The government is relying on the central bank to tame prices after Prime Minister Manmohan Singh's cabinet last week decided to pay more to 5 million civil servants than was recommended by a wages panel. Inflation jumped to 12.44 per cent this month as soaring food and fuel prices make life tougher for the poor in the nation.
"The government has put the ball in the Reserve Bank's court for inflation management," said N.R. Bhanumurthy, an econ-omist at the Institute for Economic Growth in New Delhi. The timing of the pay rise for state employees "coincides with elections nearby".
Forecast
The Reserve Bank of India last month raised its inflation forecast for the year to March 31 to 7 per cent from a previous target of between 5 per cent and 5.5 per cent, even after increasing its benchmark interest rate three times since June.

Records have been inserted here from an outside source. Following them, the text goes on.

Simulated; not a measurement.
{"formula": "Li4ZnAl3", "space_group": "P-4m2", "property": "plasma frequency and Fermi velocity", "method": {"name": "r²SCAN", "program": "The DFT code and BoltzTraP2 26.3.1", "known_error": "In our tests on 28 metals, its plasma frequencies missed the measured ones by 13% in the median and were mostly too high, most of all in the magnets Fe and FeSn, at 1.7 and 2.6 times the measured."}, "notes": ["BoltzTraP2 interpolated the bands from 168 irreducible k-points. The sums over the Fermi surface are at 300 K, without spin–orbit coupling. The plasma frequency is Drude's, unscreened. All electrons are taken to have one mean free path λ, which isn't calculated. Correlations that make electrons heavier are left out."], "structure": {"cell": {"a": 4.414, "c": 6.267}, "sites": [["Li", "1a", 0, 0, 0], ["Li", "1c", 0.5, 0.5, 0.5], ["Li", "2g", 0, 0.5, 0.2383], ["Zn", "1b", 0.5, 0.5, 0], ["Al", "1d", 0, 0, 0.5], ["Al", "2g", 0, 0.5, 0.7576]], "relaxed_in": "r²SCAN", "starting_structure": "a calculated one from the Open Quantum Materials Database"}, "values": {"plasma_frequency_eV": 5.48, "rms_fermi_velocity_1e5_m_per_s": 10.1, "resistivity_times_mean_free_path_1e-16_ohm_m2": 17.4, "lowest_plasma_frequency_eV": 5.3, "highest_plasma_frequency_eV": 5.56, "resistivity_times_mean_free_path_along_best_axis_1e-16_ohm_m2": 16.6, "resistivity_times_mean_free_path_along_worst_axis_1e-16_ohm_m2": 19.3}, "ground_state": {"method": "r²SCAN", "program": "dft", "energy_above_hull_meV_per_atom": 0, "magnetic_order": "none"}, "notes_on_the_results": {"notes": ["The plasma frequency is 5.56 eV in the ab plane and 5.30 along c, with a root mean square of 5.48. On their own k-mesh, these sums have 0.17 states per eV and atom at the Fermi level.", "The resistivity times λ is 16.6 × 10⁻¹⁶ Ω m² in the ab plane and 19.3 along c, with a harmonic mean of 17.4."]}, "run_times": {"this_property": ["r²SCAN single point with band energies, 2 runs (8 atoms, 392 k-points): 12 s (bands at 72 k-points) and 16 s (bands at 168 k-points) on 4 vCPUs (Intel Xeon).", "r²SCAN single point with band energies (8 atoms, 392 k-points, bands at 320 k-points): 9 s on 16 vCPUs (Intel Xeon).", "BoltzTraP2, band interpolation and Boltzmann transport, 2 runs (8 atoms, 4 bands): 9 s (168 irreducible k-points) and 10 s (72 irreducible k-points) on 4 vCPUs (Intel Xeon).", "Together these used 5.5 vCPU-minutes."]}}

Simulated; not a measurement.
{"formula": "Nb3V2W4", "space_group": "P-3m1", "property": "Bader charges", "method": {"name": "r²SCAN, with Bader's analysis of the density", "program": "our DFT code", "known_error": "In our tests on over 100 crystals, our DFT code's and VASP's mean charges of an element differed by 0.01 e in the median, and by about 0.3 e at most, in perchlorates, where our DFT code's match a calculation with all the electrons."}, "notes": ["Sites are numbered by element in the order of the structure's list, and are given only where an element's atoms differ by 0.05 e or more.", "A Bader charge is not an oxidation state: in a salt it's usually smaller, and in an alloy it also counts how the atoms share the space.", "Our own script averages the atoms' charges, and gives any maximum of the density on a bond between two like atoms of a non-metal or metalloid to those atoms.", "Electrons between the atoms, as in an electride, count as an atom's unless the density has a maximum there.", "The values leave out spin–orbit coupling."], "values": {"mean_charges_e": {"Nb": 0.49, "V": 0.75, "W": -0.74}, "charges_of_unlike_sites_e": {"Nb1": 0.6, "Nb2": 0.43, "W1": -0.79, "W2": -0.7}, "mean_basin_volumes_Å3": {"Nb": 14.7, "V": 10.9, "W": 19.3}}, "structure": {"cell": {"a": 4.475, "c": 8.246}, "sites": [["Nb", "1a", 0, 0, 0], ["Nb", "2d", "1/3", "2/3", 0.4403], ["V", "2d", "1/3", "2/3", 0.7832], ["W", "2c", 0, 0, 0.3308], ["W", "2d", "1/3", "2/3", 0.1107]], "relaxed_in": "r²SCAN", "starting_structure": "a calculated one from the Alexandria database"}, "ground_state": {"method": "r²SCAN", "program": "our DFT code", "energy_above_hull_meV_per_atom": 65, "magnetic_order": "none"}, "run_times": {"this_property": ["Our DFT code, r²SCAN single point with Bader charges (9 atoms, 726 k-points): 37 s on 4 vCPUs (AMD EPYC)."]}}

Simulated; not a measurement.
{"formula": "Sr2CaAlO4F", "space_group": "Fmmm", "property": "large polarons", "method": {"name": "r²SCAN, by Fröhlich's model and Feynman's solution of it, from the band masses, the Born charges and the vibrations at Γ", "program": "dft", "known_error": "In our tests on six simple semiconductors and halides, the electrons' coupling lay within 20% of the value that follows from measurements in five (listed by Devreese, arXiv:cond-mat/0004497) and was half of it in CuCl (whose measured phonon we took from memory), and holes, edges of d or f bands and compounds of Pb, Bi or Po weren't tested."}, "notes": ["Masses are in electron masses, at the polar phonons' energy from each band edge, and α is the Fröhlich coupling. The model leaves out short-range forces, which can trap a carrier whatever its α.", "Here k is in the reciprocal vectors of the cell that is given.", "The remaining notes are on the crystal's structure and ground state.", "The gap in r²SCAN is typically 20 to 30% too narrow, by our tests."], "caution": "Some of these results are doubtful; see the notes after them.", "structure": {"cell": {"a": 9.25, "b": 9.504, "c": 10.973}, "sites": [["Sr", "8f", 0.25, 0.25, 0.25], ["Sr", "8h", 0, 0.1674, 0], ["Ca", "8g", 0.3316, 0, 0], ["Al", "8i", 0, 0, 0.2496], ["O", "16m", 0, 0.1404, 0.3543], ["O", "16n", 0.1475, 0, 0.1455], ["F", "8e", 0.25, 0.25, 0]], "relaxed_in": "r²SCAN", "starting_structure": "a calculated one from the Materials Project"}, "values": {"electron_frohlich_coupling": 2.64, "electron_polaron_binding_meV": 150, "electron_polaron_mass_m_e": 0.74, "hole_frohlich_coupling": null, "hole_polaron_binding_meV": null, "hole_polaron_mass_m_e": null, "mean_longitudinal_polar_phonon_meV": 55}, "ground_state": {"method": "r²SCAN", "program": "dft", "energy_above_hull_meV_per_atom": 15, "magnetic_order": "none"}, "notes_on_the_results": {"notes": ["ε∞ is 3.21 and ε₀ is 15.8, and 1/ε∞ − 1/ε₀, as a mean over directions, is 0.249. The longitudinal polar modes that screen most lie between 39 and 101 meV.", "Electrons, at Γ: the conductivity mass is 0.43, and α uses ⟨√m⟩² = 0.43. Summed over the polar modes, α is 2.64, and with a mean phonon of 55 meV the length √(ħ/2mω) is 12.7 Å. The polaron is bound by 150 meV, and its mass is 0.74.", "Holes, at the zone-boundary point k = (1, 0, 0): the conductivity mass is 2.2, and α uses ⟨√m⟩² = 2.6. Summed over the polar modes, α is 6.52, and with a mean phonon of 54 meV the length √(ħ/2mω) is 5.2 Å. The polaron is bound by 404 meV, and its mass is 77. With the band's anisotropy, the coupling is taken to add to the polaron's mass as α = 8.15 would in a round band. By direction and band, the masses run from about 1.4 to 13 or more, so one mass stands for them only roughly. The polaron's binding and mass are unsure, since so strongly coupled a carrier may well trap itself and hop, which a large polaron's model doesn't describe. None of these numbers for the holes counts as a value, since in r²SCAN another valley at the zone-boundary point k = (0, 1, 0), or a flat stretch of the band, lies within 0.05 eV of their edge, and the model leaves that out."]}, "run_times": {"this_property": ["r²SCAN DFPT Γ-point phonons, permittivity and Born charges with their ground state (18 atoms, 4×4×4 k-mesh, further k-points of its own for the field's response): 73 s on 16 vCPUs (Intel Xeon).", "r²SCAN single point with band energies, 2 runs (18 atoms, 4×4×4 k-mesh, bands at 56 k-points): 7 to 9 s each on 16 vCPUs (AMD EPYC).", "r²SCAN single point with band energies, 2 runs (18 atoms, 4×4×4 k-mesh): 15 s (bands at 4 k-points) and 32 s (bands at 19 k-points) on 4 vCPUs (Intel Xeon).", "Together these used 27 vCPU-minutes."]}}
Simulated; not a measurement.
{"formula": "Hf4AlSn", "space_group": "I422", "property": "Bader charges", "method": {"name": "r²SCAN, with Bader's analysis of the density", "program": "our DFT code", "known_error": "In our tests on over 100 crystals, our DFT code's and VASP's mean charges of an element differed by 0.01 e in the median, and by about 0.3 e at most, in perchlorates, where our DFT code's match a calculation with all the electrons."}, "notes": ["A Bader charge is not an oxidation state: in a salt it's usually smaller, and in an alloy it also counts how the atoms share the space.", "Our own script averages the atoms' charges, and gives any maximum of the density on a bond between two like atoms of a non-metal or metalloid to those atoms.", "Electrons between the atoms, as in an electride, count as an atom's unless the density has a maximum there.", "The values leave out spin–orbit coupling."], "values": {"mean_charges_e": {"Hf": 0.73, "Al": -0.79, "Sn": -2.14}, "mean_basin_volumes_Å3": {"Hf": 19.7, "Al": 19.6, "Sn": 28.5}}, "structure": {"cell": {"a": 6.858, "c": 5.391}, "sites": [["Hf", "8j", 0.1505, 0.6505, 0.25], ["Al", "2a", 0, 0, 0], ["Sn", "2b", 0, 0, 0.5]], "relaxed_in": "r²SCAN", "starting_structure": "a guess, made by putting other elements into a known structure and scaling its cell"}, "ground_state": {"method": "r²SCAN", "program": "our DFT code", "energy_above_hull_meV_per_atom": 29, "magnetic_order": "none"}, "run_times": {"this_property": ["Our DFT code, r²SCAN single point with Bader charges (6 atoms, 9×9×9 k-mesh): 35 s on 4 vCPUs (AMD EPYC)."]}}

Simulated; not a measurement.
{"formula": "SbAsS3", "space_group": "Pnma", "property": "Bader charges", "method": {"name": "r²SCAN+rVV10, with Bader's analysis of the density", "program": "our DFT code", "known_error": "In our tests on over 100 crystals, our DFT code's and VASP's mean charges of an element differed by 0.01 e in the median, and by about 0.3 e at most, in perchlorates, where our DFT code's match a calculation with all the electrons."}, "notes": ["Sites are numbered by element in the order of the structure's list, and are given only where an element's atoms differ by 0.05 e or more.", "A Bader charge is not an oxidation state: in a salt it's usually smaller, and in an alloy it also counts how the atoms share the space.", "Our own script averages the atoms' charges, and gives any maximum of the density on a bond between two like atoms of a non-metal or metalloid to those atoms.", "The values leave out spin–orbit coupling.", "The remaining notes are on the crystal's structure and ground state.", "The gap in r²SCAN+rVV10 is typically 20 to 30% too narrow, by our tests."], "structure": {"cell": {"a": 11.289, "b": 3.71, "c": 11.301}, "sites": [["Sb", "4c", 0.175, 0.25, 0.025], ["As", "4c", 0.0451, 0.25, 0.6256], ["S", "4c", 0.1185, 0.25, 0.4399], ["S", "4c", 0.3207, 0.25, 0.196], ["S", "4c", 0.4353, 0.25, 0.6268]], "relaxed_in": "r²SCAN+rVV10", "starting_structure": "a calculated one from the Alexandria database"}, "values": {"mean_charges_e": {"Sb": 1.28, "As": 0.92, "S": -0.73}, "charges_of_unlike_sites_e": {"S1": -0.7, "S2": -0.68, "S3": -0.82}, "mean_basin_volumes_Å3": {"Sb": 22.8, "As": 16.5, "S": 26.3}}, "ground_state": {"method": "r²SCAN+rVV10", "program": "our DFT code", "energy_above_hull_meV_per_atom": 36, "magnetic_order": "none"}, "run_times": {"this_property": ["Our DFT code, r²SCAN+rVV10 single point with Bader charges (20 atoms, 90 k-points): 15 s on 16 vCPUs (AMD EPYC)."]}}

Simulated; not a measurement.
{"formula": "Ta5Cr4Al", "space_group": "P4/mmm", "property": "band gap", "method": {"name": "HSE06, without phonons or spin–orbit coupling", "program": "dft", "known_error": "In our tests HSE06 closed several narrow gaps, of up to 0.3 eV, and an optical one of 0.75 eV. A zero can also be false where the real crystal has a lower symmetry."}, "notes": ["The remaining notes are on the crystal's structure and ground state.", "r²SCAN puts the magnetic metals Cr, Fe and Co too low in energy beside many of their compounds, so one that has been made can seem unstable, most of all where that element is among its competing phases.", "r²SCAN can give a metal moments that are too large, or that the real one lacks, and can choose the wrong order."], "caution": "The crystal's structure or ground state is in some doubt; see the notes after the results.", "values": {"band_gap_eV": 0.0}, "structure": {"cell": {"a": 3.134, "c": 15.422}, "sites": [["Ta", "1a", 0, 0, 0], ["Ta", "2g", 0, 0, 0.199], ["Ta", "2g", 0, 0, 0.3912], ["Cr", "2h", 0.5, 0.5, 0.0993], ["Cr", "2h", 0.5, 0.5, 0.3018], ["Al", "1d", 0.5, 0.5, 0.5]], "relaxed_in": "r²SCAN", "starting_structure": "a guess, made by putting other elements into a known structure and scaling its cell"}, "ground_state": {"method": "r²SCAN", "program": "dft", "energy_above_hull_meV_per_atom": 123, "band_gap_eV": 0.0, "band_gap_with_spin_orbit_eV": 0.0, "magnetic_order": "antiferromagnetic", "kind_of_order_is_decided_in_this_method": false}, "notes_on_the_results": {"notes": ["The remaining notes are on the crystal's structure and ground state.", "The magnetic order is undecided, since the lowest states are too close to rank with confidence."]}, "run_times": {"this_property": ["HSE06 single point with band energies (20 atoms, 81 k-points, bands at 12 k-points, spin-polarised): 90 s on 32 vCPUs (AMD EPYC).", "HSE06 single point (20 atoms, 81 k-points, spin-polarised): 73 s on 16 vCPUs (AMD EPYC).", "Together these used 67 vCPU-minutes."]}}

The central bank's key repurchase rate will rise to between 9.25 per cent and 9.5 per cent by the end of October from 9 per cent, according to eight of 12 economists surveyed by Bloomberg.
Inflation may accelerate further after Singh's cabinet approved a salary rise for government employees, backdated to January 2006. The Rs157 billion ($3.6 billion) cost of the pay increase in the financial year to March 2009 is almost twice the Rs79.95 billion recommended by a panel that reviews wages for civil servants every 10 years or so.